TASK TO CARRY OUT: Going down the data below, set down exactly the line with "AlKFr2Cl6; Fm-3m, #225;" and each line after it through the line with "Al4In2P3Sb3; P3m1, #156;"; no other lines.

LISTED ENTRIES:
CoPt7 in I4/mmm by PET-OMat-S (machine-learned potential) => elastic constant C44 84.11 GPa, ν_H 0.364, polycrystalline longitudinal elastic wave velocity v_l 3.984 km s⁻¹, polycrystalline shear wave velocity 1.844 km s⁻¹, Debye temperature (elastic) 250.0 K
ScHf2Cr9 in #166 by MACE-MPA-0 (machine-learned potential) => elastic constant C44 64.42 GPa, ν_H 0.337, polycrystalline longitudinal elastic wave velocity v_l 5.907 km s⁻¹, polycrystalline shear wave velocity 2.928 km s⁻¹, Debye temperature (elastic) 401.7 K
Zn2PbTe4 in #121 by PET-OMAD-S (machine-learned potential) => elastic constant C44 20.43 GPa, ν_H 0.306, polycrystalline longitudinal elastic wave velocity v_l 2.881 km s⁻¹, polycrystalline shear wave velocity 1.524 km s⁻¹, Debye temperature (elastic) 161.8 K
Pd6HfGe4 in #187 by PET-OMat-S (machine-learned potential) => elastic constant C44 52.71 GPa, ν_H 0.400, polycrystalline longitudinal elastic wave velocity v_l 4.298 km s⁻¹, polycrystalline shear wave velocity 1.757 km s⁻¹, Debye temperature (elastic) 233.6 K
Pb2Mg2SnSe5 in #160 by PET-MAD-S 1.6 (machine-learned potential) => elastic constant C44 36.86 GPa, ν_H 0.276, polycrystalline longitudinal elastic wave velocity v_l 3.809 km s⁻¹, polycrystalline shear wave velocity 2.118 km s⁻¹, Debye temperature (elastic) 238.8 K
TiZnIn in P63/mmc by MACE-MPA-0 (machine-learned potential) => elastic constant C44 59.74 GPa, ν_H 0.260, polycrystalline longitudinal elastic wave velocity v_l 4.396 km s⁻¹, polycrystalline shear wave velocity 2.503 km s⁻¹, Debye temperature (elastic) 318.6 K
CaScSn6 in #123 by PET-OMat-S (machine-learned potential) => elastic constant C44 17.66 GPa, ν_H 0.359, polycrystalline longitudinal elastic wave velocity v_l 3.273 km s⁻¹, polycrystalline shear wave velocity 1.537 km s⁻¹, Debye temperature (elastic) 173.8 K
TiMnIr6 in P-6m2 by SevenNet-0 (machine-learned potential) => elastic constant C44 49.92 GPa, ν_H 0.397, polycrystalline longitudinal elastic wave velocity v_l 4.308 km s⁻¹, polycrystalline shear wave velocity 1.779 km s⁻¹, Debye temperature (elastic) 247.1 K
ZrPt5Ag2 in #139 by EAM (force field) => elastic constant C44 41.38 GPa, ν_H 0.415, polycrystalline longitudinal elastic wave velocity v_l 3.459 km s⁻¹, polycrystalline shear wave velocity 1.321 km s⁻¹, Debye temperature (elastic) 176.0 K
YAg2Si2 in #139 by PET-OMAD-S (machine-learned potential) => elastic constant C44 53.10 GPa, ν_H 0.302, polycrystalline longitudinal elastic wave velocity v_l 5.023 km s⁻¹, polycrystalline shear wave velocity 2.673 km s⁻¹, Debye temperature (elastic) 340.3 K
TiTcNiAl in F-43m, on the lattice of TiTcPtAl by GGA-PBEsol => elastic constant C44 79.18 GPa, maximum local spin moment 0.000 μ_B, ν_H 0.264, polycrystalline longitudinal elastic wave velocity v_l 6.105 km s⁻¹, polycrystalline shear wave velocity 3.456 km s⁻¹, Debye temperature (elastic) 472.8 K
MgZrPdCd in #216 by r²SCAN => elastic constant C44 53.61 GPa, ν_H 0.351, polycrystalline longitudinal elastic wave velocity v_l 4.552 km s⁻¹, polycrystalline shear wave velocity 2.181 km s⁻¹, Debye temperature (elastic) 274.5 K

Computed values

Au3In (I4/mmm) was studied in r2SCAN, where its modulus of rigidity equals 17 GPa and its elastic modulus (E) equals 48 GPa.
Within r2SCAN, LuMn5Bi6 (C2/m) is found to have a maximum local magnetic moment of 4.21 μB, a saturation magnetisation μ_0M_s of 0.76 T, an absolute value of the spin polarization at EF of 51 % and an E(lowest non-FM order) − E(FM) of 50 meV per magnetic atom.
Tm2CuIn (Fm-3m) was studied in r2SCAN (remark: 4f levels left out), where its calculated VBM–CBM gap equals 0.00 eV.
Within r2SCAN+rVV10, Ac2PdTe4 (P4/mmm) is found to have a net magnetic moment μ of 0.00 Bohr magnetons per atom.
Mn3NbO8 (Cmmm) was studied in r2SCAN, where its net magnetic moment μ equals 0.00 Bohr magnetons per atom.
Within r2SCAN+rVV10, RbCrBr3 (P21/c) is found to have a net magnetic moment μ of 0.00 Bohr magnetons per atom.
brucite-type Co(OH)2 was studied in r2SCAN, where its cell volume per atom equals 8.0 Å^3/atom.
KEuTi2O6 (P4/mmm) was studied in r2SCAN, where its cell volume per atom equals 11.7 Å^3/atom.
Within r2SCAN, PaBO4 (I41/amd) is found to have a cell volume per atom of 10.9 Å^3/atom.
Within PBE, Ti2SF (P63/mmc) is found to have a net magnetic moment μ of 0.00 Bohr magnetons per atom.
Within r2SCAN, hexagonal La2O2S (P-3m1) is found to have a D_calc of 5.72 g/cm3 and an energy of cohesion of 6.76 eV per atom. In experiments on La2O2S (P-3m1), the density is 5.77 g/cm³.
LaMnAsSe (Pmmn) was studied in r2SCAN, where its net magnetic moment μ equals 0.00 Bohr magnetons per atom.
Cu2BrCl (P4/nmm) was studied in r2SCAN+rVV10, where its cell volume per atom equals 19.9 Å^3/atom.
CsWSbO6 (Ima2) was studied in r2SCAN, where its D_calc equals 6.45 g/cm3 and its energy of cohesion equals 5.25 eV per atom.
Within r2SCAN, Cs2AgSbI6 (Fm-3m) (spin-paired calculation) is found to have a formation enthalpy of -0.96 eV per atom.
Within r2SCAN, Li7Co2O7 (P-31m) is found to have a D_calc of 3.22 g/cm3, a decomposition energy (negative if stable) of 45 meV atom⁻¹, an energy of cohesion of 4.32 eV per atom and a D(EF) of 0.42 per eV per atom.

We ran r2SCAN meta-GGA on CN2VZr2 (0 1 0) (space group Imm2, No. 44) (t_film = 6.7 Å) and found that its work function Φ is 2.89 eV.

We ran PBEsol+D3(BJ) on the (001) surface of SrTeO4 (space group P2/c) (10.6 Å film) and found that its ionization potential (IP) is 6.07 eV.

We ran HSE06 hybrid DFT on CaC2-type barium dioxide (1 0 0) (t_film = 20.8 Å) and found that its nearest-neighbor distance averaged over all atoms is 1.869 angstrom, its height difference between the highest and lowest nuclei in the film is 18.94 angstrom and its shortest nearest-neighbor distance is 1.466 angstrom.

We ran PBEsol+DMFT on the point defect V(Y)^0 in Ni4Sb2Y (space group P42/mnm, No. 136) (calculated in a cell of 28 atoms) and found that its max. long-lived d moment (PM state) is 0.119 μB and its maximum instantaneous local moment of a d shell is 0.997 μB.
According to LDA, Ti2Ga (space group P63/mmc) has a density of states within about 0.2 eV of the Fermi energy of 1.144 states/eV per atom. According to rSCAN, Li2PdGa (space group F-43m) has a density of states within about 0.2 eV of the Fermi energy of 0.344 states/eV per atom and an average Fermi velocity of 9.044 10⁵ m/s. According to PBEsol, Ti3PtSi4 (space group Pm) (under biaxial strain of -1% in the (001) plane) has a density of states within about 0.2 eV of the Fermi energy of 0.619 states/eV per atom, a strain energy of 1.939 meV/atom and an average in-plane stress (σxx + σyy)/2 (tensile > 0) of -2.047 GPa. At the PBE level, Fe6CoPt (space group P4/mmm) shows a density of states within about 0.2 eV of the Fermi energy of 0.603 states/eV per atom, a spin polarisation near the Fermi level of -44.75 % and a highest spin magnetic moment among all atomic sites of 2.754 μ_B.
{"compound": "Zn₇Pt", "space_group": "Fm3̄m, cubic", "system": "+1.5% equibiaxial strain in (110), other strain components zero", "method": "r²SCAN", "DOS within ~0.2 eV of EF [states/eV per atom]": 0.228, "mean in-plane stress σ∥ (positive = tensile) [GPa]": 3.755}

DFT results

compound; symmetry; system; lab value; method; remark; result
Rh6ScHf3Y2; I4mm, #107; -; -; DFT-r2SCAN; -; formation energy -0.96 eV per atom
L12 Pt3Co; -; -; volume = 14.06 Å³/atom (diffraction); AM05; -; volume 13.9 Å³ per atom
Ga3V2Ti; Cmmm, #65; -; -; MACE-MPA-0 (machine-learned potential); -; lowest optical phonon at the zone centre (negative if imaginary) 150.5 cm⁻¹
Bi2SrS4; R3m, #160; R3m order with 10% unlike pairs; -; PET-OMat-S (machine-learned potential); doubtful: it includes the strain energy of another functional's geometry; formation energy -0.71 eV per atom
NiPtZr3Hf3; R3, #146; -; -; HSE12s+SOC; -; calculated band gap 0.00 eV
AlKFr2Cl6; Fm-3m, #225; -; -; SCAN; -; electron effective mass 0.41 electron masses
Al4In2P3Sb3; P3m1, #156; -; -; DFT-HSE06; doubtful: it includes the strain energy of another functional's geometry; formation energy -0.34 eV per atom
LuNaTe2; P63/mmc, #194; -; -; DFT-r2SCAN; -; formation energy -1.48 eV per atom
Ga3Al5N4As4; Cm, #8; -; -; DFT-PBEsol; -; lowest optical phonon at the zone centre (negative if imaginary) 35.16 cm⁻¹
FeTi2F9; P-3m1, #164; -; -; DFT-r2SCAN; "doubtful; without LO-TO splitting"; highest zone-center phonon 529 cm⁻¹
FeRuSrO6; P-31c, #163; -4.5% biaxial strain in the (0001) plane, other dimensions held; -; DFT-HSE06; -; magnetic moment 0.67 μB per atom
ZnCd6S2Se5; R3m, #160; -1.2% biaxial strain in the (0001) plane; -; PET-OMat-S (machine-learned potential); -; "energy relative to the unstrained cell 2.142 meV/atom; mean in-plane stress, positive in tension -1.046 GPa"
YLiO2; P4/nmm, #129; -; -; MGGAC; -; calculated smallest direct gap 2.137 eV
LiZrPdAl; P42/mmc; -; -; PET-OMat-S (machine-learned potential); -; volume 16.4 Å³ per atom
MoSrF6; Fm-3m, #225; -; -; MS-B86bl; -; formation energy -2.89 eV per atom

ANSWER:
AlKFr2Cl6; Fm-3m, #225; -; -; SCAN; -; electron effective mass 0.41 electron masses
Al4In2P3Sb3; P3m1, #156; -; -; DFT-HSE06; doubtful: it includes the strain energy of another functional's geometry; formation energy -0.34 eV per atom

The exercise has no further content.